EXERCISE OBJECTIVE:
Check each statement against the LADI packet below and reply yes or no, quoting exactly the words that decide it: (a) "curtail" as used in section (7) means only a partial restriction; (b) in criminal law, proof beyond reasonable doubt sets a low bar for prosecutors; (c) independent bodies could be given the power to fire officers who have not been found civilly liable.

LADI Packet – Nov-Dec

Topicality

Limit MayReduce

Limit is to reduce in scope

Merriam-Webster n/d [“Limit”] LADI

: to prevent (something) from being larger, longer, more, etc. : to place a limit on the size or extent of (something)

Limit Must Be Abolish

Curtail means a partial restriction – the aff is a cancelation of a program, not curtailment

San Fellipo, 92 (John, “OREGON'S TELEPHONE INFORMATION DELIVERY SERVICE LAW: A CONSUMER PROTECTION STEP TOO FAR” 28 Willamette L. Rev. 455 1991-1992, Hein Online)

131. The author understands "limit" as used in OR. ADMIN. R. 860-21-505(8) (1991) to mean cancel, as opposed to the word "curtail" used in section (7), meaning only a partial restriction.

Aff

Sample plans

-Eliminate qualified immunity in wrongful-death cases where police officers violated department policy

Jason Lee Steorts 12 [(Jason Lee Steorts, ) When Should Police Officers Be Able to Use Deadly Force?, Atlantic 7-1-2012] LADI

But there will be limits to what legal reforms can accomplish. In criminal law, proof beyond reasonable doubt establishes a suitably high bar for prosecutors to clear. And in civil law, the doctrine of qualified immunity shields officers from liability for violating people’s constitutional or statutory rights—and usually entitles them to summary judgment in their favor—if it can be shown that the legal standard was not clearly defined. In the murky, context-dependent area of Fourth Amendment case law, it often isn’t. This makes it very hard to impose on police officers any form of accountability between criminal guilt and full exoneration. Courts and investigative bodies sort through the consequences as well as they can, but what they cannot do is bring back the dead. Legislatures could partially address that problem by establishing that officers will not be granted qualified immunity in wrongful-death suits when their actions violate departmental training or policy. And independent bodies whose members include community representatives could be empowered to fire officers even if they have not been found criminally culpable or civilly liable.

INFORMATION SUPPLIED:

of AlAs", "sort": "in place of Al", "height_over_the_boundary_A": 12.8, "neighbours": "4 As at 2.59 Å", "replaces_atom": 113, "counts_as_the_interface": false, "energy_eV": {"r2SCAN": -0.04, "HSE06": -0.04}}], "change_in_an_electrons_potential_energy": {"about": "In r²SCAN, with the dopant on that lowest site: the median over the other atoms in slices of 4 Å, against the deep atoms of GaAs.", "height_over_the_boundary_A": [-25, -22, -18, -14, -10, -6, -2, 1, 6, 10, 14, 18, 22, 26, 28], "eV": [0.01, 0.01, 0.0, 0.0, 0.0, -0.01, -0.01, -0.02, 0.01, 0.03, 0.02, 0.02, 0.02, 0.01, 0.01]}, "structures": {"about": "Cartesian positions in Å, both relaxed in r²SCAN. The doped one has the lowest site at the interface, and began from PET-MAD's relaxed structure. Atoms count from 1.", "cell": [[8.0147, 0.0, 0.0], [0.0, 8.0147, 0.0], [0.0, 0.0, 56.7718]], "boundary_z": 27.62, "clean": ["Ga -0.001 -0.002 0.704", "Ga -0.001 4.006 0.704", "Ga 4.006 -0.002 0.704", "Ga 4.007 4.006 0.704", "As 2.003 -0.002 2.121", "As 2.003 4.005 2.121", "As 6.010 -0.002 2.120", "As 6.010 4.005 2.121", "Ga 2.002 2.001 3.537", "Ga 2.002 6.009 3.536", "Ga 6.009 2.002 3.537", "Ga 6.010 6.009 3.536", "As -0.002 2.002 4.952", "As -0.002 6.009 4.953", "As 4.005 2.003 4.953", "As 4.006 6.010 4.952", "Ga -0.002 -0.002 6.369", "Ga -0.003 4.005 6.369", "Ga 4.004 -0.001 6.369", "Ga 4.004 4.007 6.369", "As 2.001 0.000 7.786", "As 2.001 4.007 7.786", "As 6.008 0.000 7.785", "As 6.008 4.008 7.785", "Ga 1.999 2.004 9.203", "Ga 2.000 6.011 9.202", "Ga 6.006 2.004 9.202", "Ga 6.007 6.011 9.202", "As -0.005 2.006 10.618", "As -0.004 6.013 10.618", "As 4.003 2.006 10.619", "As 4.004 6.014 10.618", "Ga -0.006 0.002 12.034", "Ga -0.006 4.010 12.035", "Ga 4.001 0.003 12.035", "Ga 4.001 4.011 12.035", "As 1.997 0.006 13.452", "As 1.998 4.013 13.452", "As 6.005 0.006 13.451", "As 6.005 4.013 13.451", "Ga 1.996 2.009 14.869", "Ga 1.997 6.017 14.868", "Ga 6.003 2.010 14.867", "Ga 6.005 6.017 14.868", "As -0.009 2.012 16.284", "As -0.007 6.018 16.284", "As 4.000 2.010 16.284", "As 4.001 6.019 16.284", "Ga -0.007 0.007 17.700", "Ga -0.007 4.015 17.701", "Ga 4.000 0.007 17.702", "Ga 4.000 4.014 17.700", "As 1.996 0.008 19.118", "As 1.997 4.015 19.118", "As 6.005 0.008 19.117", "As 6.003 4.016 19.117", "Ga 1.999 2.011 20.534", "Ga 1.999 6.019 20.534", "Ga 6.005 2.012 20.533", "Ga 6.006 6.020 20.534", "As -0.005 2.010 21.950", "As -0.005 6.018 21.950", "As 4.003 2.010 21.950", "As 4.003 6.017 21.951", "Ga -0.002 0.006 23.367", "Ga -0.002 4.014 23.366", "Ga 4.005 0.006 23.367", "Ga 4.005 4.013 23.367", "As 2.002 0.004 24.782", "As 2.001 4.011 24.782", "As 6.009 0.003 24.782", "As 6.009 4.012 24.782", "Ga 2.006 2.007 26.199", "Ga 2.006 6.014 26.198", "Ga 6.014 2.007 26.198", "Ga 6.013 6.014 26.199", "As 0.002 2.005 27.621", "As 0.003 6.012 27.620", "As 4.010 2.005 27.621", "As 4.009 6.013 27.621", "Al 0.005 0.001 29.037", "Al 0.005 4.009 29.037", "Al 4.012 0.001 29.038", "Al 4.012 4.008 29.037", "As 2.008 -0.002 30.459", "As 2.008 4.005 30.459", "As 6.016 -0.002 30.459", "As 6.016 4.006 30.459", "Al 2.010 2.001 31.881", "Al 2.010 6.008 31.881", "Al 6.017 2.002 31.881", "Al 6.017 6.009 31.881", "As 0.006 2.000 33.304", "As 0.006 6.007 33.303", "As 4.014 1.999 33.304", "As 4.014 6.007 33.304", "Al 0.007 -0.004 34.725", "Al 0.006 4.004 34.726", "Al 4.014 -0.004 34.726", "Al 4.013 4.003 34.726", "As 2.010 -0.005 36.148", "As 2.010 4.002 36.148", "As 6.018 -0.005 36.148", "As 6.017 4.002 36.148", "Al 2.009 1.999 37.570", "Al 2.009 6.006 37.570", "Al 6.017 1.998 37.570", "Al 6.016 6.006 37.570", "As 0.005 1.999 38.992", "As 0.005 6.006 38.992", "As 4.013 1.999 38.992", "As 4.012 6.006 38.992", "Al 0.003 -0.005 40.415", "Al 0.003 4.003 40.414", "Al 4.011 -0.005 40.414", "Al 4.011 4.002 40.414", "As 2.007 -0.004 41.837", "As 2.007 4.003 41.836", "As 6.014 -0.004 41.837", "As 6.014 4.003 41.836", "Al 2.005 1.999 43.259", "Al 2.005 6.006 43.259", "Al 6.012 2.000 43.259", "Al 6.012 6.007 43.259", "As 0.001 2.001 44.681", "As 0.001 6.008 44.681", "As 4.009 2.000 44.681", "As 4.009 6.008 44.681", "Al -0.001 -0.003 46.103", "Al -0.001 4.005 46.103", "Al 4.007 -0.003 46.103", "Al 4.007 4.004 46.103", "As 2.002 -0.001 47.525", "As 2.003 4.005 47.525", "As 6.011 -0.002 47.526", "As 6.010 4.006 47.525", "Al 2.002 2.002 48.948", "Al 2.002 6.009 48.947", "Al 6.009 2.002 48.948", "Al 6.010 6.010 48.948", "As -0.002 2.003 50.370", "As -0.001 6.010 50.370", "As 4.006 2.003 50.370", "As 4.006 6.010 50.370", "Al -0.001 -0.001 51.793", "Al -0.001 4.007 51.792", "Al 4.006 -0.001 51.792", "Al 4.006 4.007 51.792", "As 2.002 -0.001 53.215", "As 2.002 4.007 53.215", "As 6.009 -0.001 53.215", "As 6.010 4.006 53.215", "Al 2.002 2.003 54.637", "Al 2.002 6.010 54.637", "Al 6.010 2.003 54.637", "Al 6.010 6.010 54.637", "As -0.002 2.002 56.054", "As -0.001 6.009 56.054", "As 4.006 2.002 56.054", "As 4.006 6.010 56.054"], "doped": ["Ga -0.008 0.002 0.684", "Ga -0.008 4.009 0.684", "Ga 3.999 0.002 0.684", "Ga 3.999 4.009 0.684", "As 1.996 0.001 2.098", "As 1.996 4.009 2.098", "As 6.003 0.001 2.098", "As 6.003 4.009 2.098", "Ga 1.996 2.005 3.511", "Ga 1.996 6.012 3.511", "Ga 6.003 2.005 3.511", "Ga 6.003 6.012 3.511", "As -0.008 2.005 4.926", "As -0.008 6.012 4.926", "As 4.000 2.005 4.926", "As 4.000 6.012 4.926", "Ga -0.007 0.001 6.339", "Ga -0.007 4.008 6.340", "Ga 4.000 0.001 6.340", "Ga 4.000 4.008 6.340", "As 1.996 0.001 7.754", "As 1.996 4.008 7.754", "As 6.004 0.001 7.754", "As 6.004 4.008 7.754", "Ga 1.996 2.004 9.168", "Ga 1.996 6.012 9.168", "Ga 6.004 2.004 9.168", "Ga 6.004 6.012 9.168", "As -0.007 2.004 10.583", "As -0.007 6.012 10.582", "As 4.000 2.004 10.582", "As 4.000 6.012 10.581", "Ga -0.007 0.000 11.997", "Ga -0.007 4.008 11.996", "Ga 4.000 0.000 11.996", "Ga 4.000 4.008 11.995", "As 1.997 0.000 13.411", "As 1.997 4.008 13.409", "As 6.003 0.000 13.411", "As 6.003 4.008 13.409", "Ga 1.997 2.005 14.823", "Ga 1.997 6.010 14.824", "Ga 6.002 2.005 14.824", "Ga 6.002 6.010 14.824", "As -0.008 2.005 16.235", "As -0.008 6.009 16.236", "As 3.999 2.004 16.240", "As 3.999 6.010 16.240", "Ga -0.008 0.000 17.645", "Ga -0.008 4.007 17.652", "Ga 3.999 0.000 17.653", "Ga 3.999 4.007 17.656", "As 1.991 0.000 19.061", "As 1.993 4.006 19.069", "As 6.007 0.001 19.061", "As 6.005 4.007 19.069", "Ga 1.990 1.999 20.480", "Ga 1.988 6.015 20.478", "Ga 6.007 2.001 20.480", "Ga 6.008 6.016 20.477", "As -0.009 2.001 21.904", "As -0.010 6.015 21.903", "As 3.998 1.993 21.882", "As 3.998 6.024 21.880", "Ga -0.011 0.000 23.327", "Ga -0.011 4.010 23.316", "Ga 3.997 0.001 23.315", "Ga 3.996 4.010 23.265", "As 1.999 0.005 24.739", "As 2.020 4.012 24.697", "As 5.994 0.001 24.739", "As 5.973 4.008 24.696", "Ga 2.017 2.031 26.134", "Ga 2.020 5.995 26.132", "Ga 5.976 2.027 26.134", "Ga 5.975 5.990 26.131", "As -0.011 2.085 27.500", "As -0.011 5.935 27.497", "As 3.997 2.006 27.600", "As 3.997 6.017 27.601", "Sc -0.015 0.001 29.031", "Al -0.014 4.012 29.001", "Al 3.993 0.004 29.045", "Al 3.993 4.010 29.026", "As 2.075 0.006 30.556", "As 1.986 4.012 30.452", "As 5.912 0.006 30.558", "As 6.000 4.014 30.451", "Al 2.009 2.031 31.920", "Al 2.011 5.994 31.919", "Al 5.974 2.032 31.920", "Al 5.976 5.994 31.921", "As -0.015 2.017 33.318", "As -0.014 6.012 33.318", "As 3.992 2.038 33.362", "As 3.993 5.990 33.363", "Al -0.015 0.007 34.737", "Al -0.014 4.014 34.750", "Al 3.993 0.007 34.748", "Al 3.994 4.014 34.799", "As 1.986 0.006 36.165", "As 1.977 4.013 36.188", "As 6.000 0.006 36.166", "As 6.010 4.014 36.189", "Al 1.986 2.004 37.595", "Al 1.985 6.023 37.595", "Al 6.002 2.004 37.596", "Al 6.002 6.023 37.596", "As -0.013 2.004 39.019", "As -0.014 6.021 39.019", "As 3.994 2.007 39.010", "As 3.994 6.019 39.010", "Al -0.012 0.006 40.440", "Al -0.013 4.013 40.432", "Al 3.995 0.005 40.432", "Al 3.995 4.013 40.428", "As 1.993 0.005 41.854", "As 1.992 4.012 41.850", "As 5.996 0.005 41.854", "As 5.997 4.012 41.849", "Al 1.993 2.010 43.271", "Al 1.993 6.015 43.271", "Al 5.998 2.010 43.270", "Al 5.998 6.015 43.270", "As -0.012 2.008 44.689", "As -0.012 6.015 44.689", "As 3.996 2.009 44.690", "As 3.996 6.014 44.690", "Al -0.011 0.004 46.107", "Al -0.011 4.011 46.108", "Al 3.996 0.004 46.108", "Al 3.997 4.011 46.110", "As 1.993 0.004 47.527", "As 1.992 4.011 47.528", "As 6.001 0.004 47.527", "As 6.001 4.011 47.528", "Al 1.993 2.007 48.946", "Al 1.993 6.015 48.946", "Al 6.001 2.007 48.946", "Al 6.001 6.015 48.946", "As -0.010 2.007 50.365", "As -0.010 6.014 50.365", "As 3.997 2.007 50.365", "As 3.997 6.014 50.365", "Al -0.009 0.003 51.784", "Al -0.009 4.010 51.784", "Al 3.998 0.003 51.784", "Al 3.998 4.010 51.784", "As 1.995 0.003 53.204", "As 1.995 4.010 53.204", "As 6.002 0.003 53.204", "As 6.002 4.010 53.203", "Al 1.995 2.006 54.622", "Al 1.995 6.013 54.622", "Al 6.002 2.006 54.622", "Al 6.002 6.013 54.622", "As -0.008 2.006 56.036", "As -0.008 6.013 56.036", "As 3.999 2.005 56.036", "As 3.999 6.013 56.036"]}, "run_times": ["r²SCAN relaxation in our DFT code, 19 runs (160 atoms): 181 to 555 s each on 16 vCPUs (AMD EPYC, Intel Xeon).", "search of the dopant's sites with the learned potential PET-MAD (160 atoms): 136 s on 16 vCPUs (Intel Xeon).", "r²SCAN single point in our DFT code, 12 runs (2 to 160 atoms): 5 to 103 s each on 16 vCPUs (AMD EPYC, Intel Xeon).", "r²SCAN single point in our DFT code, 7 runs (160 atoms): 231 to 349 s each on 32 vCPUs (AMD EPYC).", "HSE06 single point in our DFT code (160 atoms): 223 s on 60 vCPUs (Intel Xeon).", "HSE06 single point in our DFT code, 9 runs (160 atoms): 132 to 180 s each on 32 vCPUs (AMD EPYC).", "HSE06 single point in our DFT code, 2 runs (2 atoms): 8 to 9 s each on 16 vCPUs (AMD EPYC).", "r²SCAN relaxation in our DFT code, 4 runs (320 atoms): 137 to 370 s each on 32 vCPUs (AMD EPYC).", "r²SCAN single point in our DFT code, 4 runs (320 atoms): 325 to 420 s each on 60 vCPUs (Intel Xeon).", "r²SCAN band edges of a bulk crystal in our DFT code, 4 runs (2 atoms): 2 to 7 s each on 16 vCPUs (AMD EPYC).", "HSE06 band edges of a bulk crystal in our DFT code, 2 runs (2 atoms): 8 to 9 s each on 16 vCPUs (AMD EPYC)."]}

SOLUTION FOR THIS TASK:
(a) Yes: "the word "curtail" used in section (7), meaning only a partial restriction".
(b) No: "proof beyond reasonable doubt establishes a suitably high bar for prosecutors to clear".
(c) Yes: "could be empowered to fire officers even if they have not been found criminally culpable or civilly liable".